What everyone seems to notice about hanging out with me, is that strangers will come up to me and say the most unprovoked things. For me this somehow fits in with the weird stares everyone gives me but according to relatives and friends this is just paranoia. When I'm on steroids I do feel as if I know everyone including people on TV. The strange fact about people approaching me is that it happens in Coventry nowhere else. This must be proof that somehow they know me. They must know me, ladies and gentlemen, know me. What follows is the culmination of some of the unexplained things I have had said to me. Note, this does not include the many contributions from perverts including, "'ello beautiful." *kissy noises*. Or the man I thought was lost because he called me over; I was about to give him directions when he decided to tell me that I was an extremely beautiful young lady and-. I stormed off at that point, bendy metal bastard made me take out my earphones for nothing. Neither does this incorporate the rude things shouted out of car windows at me, although I do get less shit since I hacked all my hair off. Liberate your locks with kitchen scissors.
  • "She's polish!"- Thank you person I don't know for pointing at me and shouting this, my life is far more complete.
  • "SNUFF!"- I was slightly shocked at this so I turned around to look at the man who had said it. He had stopped walking and was grinning at me. I hope this wasn't his way of telling me my hipsters had slid down causing me to flash my pubes again.
  • "Have you seen the rainbow deary?"- I met a leprechaun.
  • "RRRAAAAAWWWRRRRRR."- A very animalistic rawr indeed sir.
  • "It might never happen."- This one annoys me. It did happen. Many times. Optimistic fucker.
  • "Ppppffffffttttt"- Why strange man did you blow a raspberry at me?
  • "Hippie"- I was with my boyfriend Tom when this happened, it was a sort of introduction to Coventry for him via the words of a tramp.
  • "Joy's gay."- How does this person I've never met before know my name?!
Added to these incidents is the day I was on a quiet road taking a walk. A lady I don't know slowed down her car until she was along side me at the same speed.
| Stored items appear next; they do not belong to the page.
DFT results

TASK gives N replacing O, plus added F, near the interface of an amorphous Al2O3 layer on amorphous InGaZnO4 (at a depth of 0.2 Å in amorphous InGaZnO4 from interface 1) (remark: one site in one model; shallow levels aren't counted; includes a wider rearrangement of the stack; its depth differs with its charge) a stable charge with the Fermi level at the VBM of amorphous InGaZnO4 of 4 e and a stable charge with the Fermi level at the CBM of amorphous InGaZnO4 of -2 e.
harmonic transition-state theory on r2SCAN+rVV10//rev-vdW-DF2 predicts that Ta(NH2)Br3* decomposition to TaBr3* and NH2* over the N-terminated (10-11) facet of epsilon-TaN (remark: the same calculation in rev-vdW-DF2 missed its lab check on barriers; an earlier saddle may be higher; further bonds break past the saddle) has a log10 of the forward rate constant in s⁻¹ (200 °C) of 5.8, a log10 of the forward rate constant in s⁻¹ (300 °C) of 7.1, a log10 of the forward rate constant in s⁻¹ (400 °C) of 8.0 and a log10 of the backward rate constant in s⁻¹ (300 °C, per site at unit coverages) of 2.3.
r2SCAN+rVV10 gives polar orthorhombic ZrO2 whose cation sites are 3.12% Al and 3.12% Sc, with 1.56% of the O sites vacant to compensate (zero external stress, one Zr30AlScO63 SQS supercell, one domain, index 1 for the long axis and 3 for the polar axis, pointing along P relative to fluorite) (remark: not checked against measurements) a piezoelectric constant e33 of -1.66 C/m², a piezoelectric constant e31 of -1.73 C/m², a piezoelectric constant e32 of -1.86 C/m², a piezoelectric constant e15 of -0.34 C/m² and a piezoelectric constant e24 of 0.76 C/m².
r2SCAN with a full core hole predicts that an O atom (neighbours Ga at 1.80 Å (which has 4 O), Zn at 1.96 Å (4 O), Zn at 2.00 Å (4 O)) in amorphous In-Ga-Zn oxide (In:Ga:Zn = 1:3:2) (defect-free, quenched sample 4, 1 eV broadening, energy scale calibrated to ZnO's measured peak) (remark: not checked against measurements; a learned potential made the glass) has a peak cross-section of the O K-edge absorption (1st of 4 peaks) of 1.14 Mb, a peak cross-section of the O K-edge absorption (2nd of 4 peaks) of 0.45 Mb, a peak cross-section of the O K-edge absorption (3rd of 4 peaks) of 0.52 Mb and a peak cross-section of the O K-edge absorption (4th of 4 peaks) of 0.37 Mb.
B2GP-PLYP-D3(BJ)//ωB97X-D3(BJ) predicts that the electron-induced cleavage of a free MoCl5(OH) molecule into neutral MoCl5, the OH⁺ fragment ion and 2 outgoing electrons (remark: not checked against measurements) has a thermochemical threshold energy at 0 K of 15.11 eV.
rev-vdW-DF2//r2SCAN+rVV10 predicts that the reaction CoCp(CO)2 → C7H4CoO2* + H* (by C-H scission; CoCp(CO)2 = dicarbonyl(cyclopentadienyl)cobalt) at a full inhibitor layer of butanethiol (bound by BuSH → C4H9S* + ½ H2; 5.7 per nm²) on bare ruthenium(0001) (1.57 nm² supercell) (remark: not checked against measurements; the inhibitors move aside, over an unknown barrier) has a reaction energy (from the separated reactants to the adsorbed products) of 2.25 eV.
DFT-r2SCAN predicts that an O atom (bonded to 1 In and 2 Zn at 1.89 to 2.03 Å) in InGaZnO4 (amorphous, low density, 4.75 g/cm³) (defect-free, melt-quenched sample 7) (remark: such values missed their lab check; a learned potential made the glass) has a quadrupole coupling C_Q of ¹⁷O of 5.52 MHz and a field-gradient asymmetry η of 0.41.
r2SCAN+rVV10 predicts that Ag5 cluster adsorbed on clean TiN(100) (unreacted with the surface) (remark: this method missed its lab check; a larger cell may hold a lower, longer shape) has an energy of the heaped or upright form less the flat-lying form of 0.10 eV.
DFT-HSE06 gives a vacancy of Se beside a vacancy of Se across the layer in free-standing monolayer SnSe (puckered) (remark: such sites, shapes and spins missed their lab check) a net spin moment (charge +2) of 0.0 μB, a net spin moment (charge +1) of 1 μB, a net spin moment (charge 0) of 0.0 μB, a net spin moment (charge -1) of 1 μB and a net spin moment (charge -2) of 0.0 μB.
RPBE//rev-vdW-DF2 predicts that C6H6(ads) on tetragonal MoSi2(112), Si termination (surface cell area 1.65 nm²) (remark: not checked against measurements) has a mean adsorption energy per adsorbate (negative if bound) (0.6 per nm²) of 0.29 eV, a mean adsorption energy per adsorbate (negative if bound) (1.2 per nm²) of 0.34 eV and a mean adsorption energy per adsorbate (negative if bound) (1.8 per nm²) of 0.54 eV.
PBEsol ΔSCF on r2SCAN+rVV10 geometries predicts that a Cl atom (bonded to Ga) of intact adsorbed GaCl3 on Si(100)-p(2×2) (clean, buckled dimers) (coverage 0.85 × 10¹⁴ cm⁻²) (remark: its lab check passed, but had no case like this; partly dissociated, with a bond stretched by over 18%; at best metastable, as a reacted form is lower) has a core-level Cl 2p3/2 binding energy (from the vacuum level of the adsorbate-free surface, calibrated to one measured line) of 204.00 eV.
a collision-limit estimate on r2SCAN-D4//PBE0-D3(BJ) predicts that the gas-phase reaction Co(CO)2(NO)(N2) → Co(CO)2(NO) + N2 (remark: not checked against measurements; the functionals disagree widely; the program warned about an electronic state) has a log10 of an upper bound on the high-pressure rate constant in s⁻¹ (200 °C) of 7.7, a log10 of an upper bound on the high-pressure rate constant in s⁻¹ (300 °C) of 9.4 and a log10 of an upper bound on the high-pressure rate constant in s⁻¹ (400 °C) of 10.5.
DFT-HSE06 predicts that oxygen incorporated on the fluorine sublattice in cubic CaF2 (Fm-3m) (chemical potentials referenced to the elemental phases) (remark: not checked against measurements) has a formation energy with Fermi level in mid gap of 3.85 eV, a most stable charge with Fermi level in mid gap of -1 e, a formation energy with Fermi level at valence band top (charge +2) of 1.35 eV, a formation energy with Fermi level at valence band top (charge +1) of 2.23 eV, a formation energy with Fermi level at valence band top (charge 0) of 4.39 eV and a formation energy with Fermi level at valence band top (charge -1) of 8.58 eV.
HSE06 on r2SCAN geometries gives a Ga atom (bonded to 4 O; 2.61 Å from the defect) at interstitial H (charge +1; as a hydroxyl; nearest metals Ga at 2.4 Å, In at 2.4 Å, Zn at 2.5 Å, Ga at 2.6 Å and Ga at 2.9 Å) in amorphous 2:3:1 indium-gallium-zinc oxide (remark: such values missed their lab check; a learned potential made the glass; the sign means little, as η is near 1) a quadrupole coupling C_Q of ⁷¹Ga of 14.9 MHz.
scalar-relativistic r2SCAN predicts that an isolated neutral Mn–I atom pair (spin-polarized (unrestricted), lowest state found) has a net number of unpaired spins (2.2 Å apart) of 6.
DFT-HSE06 gives the boron–copper complex (B_{Si}–Cu_{i}) in alpha-quartz SiO2 (charge +1, spin 1/2, about C1 symmetry, nucleus: Si with 4 O at 1.60 to 1.66 Å, 3.4 Å from the atom with the most spin) (remark: the isotropic part lacks core polarization) an isotropic ²⁹Si hyperfine coupling a of -5.54 MHz and an axial ²⁹Si hyperfine coupling b (A∥ = a + 2b) of -0.94 MHz.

For a few minutes she grinned out the window at me then drove off.
I can't complain though it makes life for more interesting and renews my faith in surrealism. So on so forth.
Lists are creeping in everywhere, stuffing themselves into inappropriate slimy orifices even, I swear this is the last one for a while.

BOOGIE

(hungover)

Nude poetry.

A bold title to draw the perverts in I don't expect the poetry nature of the title to draw anyone in, I expect it may even put even a few of the determined perverts off, "Huuummmmm nudity, but at the price of poetry. Is it really worth it?"
The man who undertook my university interview inquired after samples of my poetry. I gave its general shitty quality as my excuse for it's absence, but as well as this my poetry has an obscene nature to it which it seems to gather from some unknown source *ahem* for some reason. Recently I've been venturing into writing poetry naked, not because I'm stealing Blake's idea but because whenever I'm nude I have sudden bursts of inspiration. What follows is one of my experiments in writing poetry after I got out of the bath and couldn't be arsed to get dressed.

Tattoo

I'm sorry Roger after the,
Initial
introductions I grew bored,
I was fickle then,
my infatuation couldn't last through custom.
two months then love,
my girlfriends ruled.
I cherished my ceremonious months,
then acquired the name I wanted,
Pin-
-point point my gain.
When striding into his,
(before husband had set in permanence)
room naked, approaching the bed, where eyes learning,
looking forward to-
he said, "Roger who?"
"The first boy I ever. . . ." I said,
when I should have told the truth,"I never knew." instead.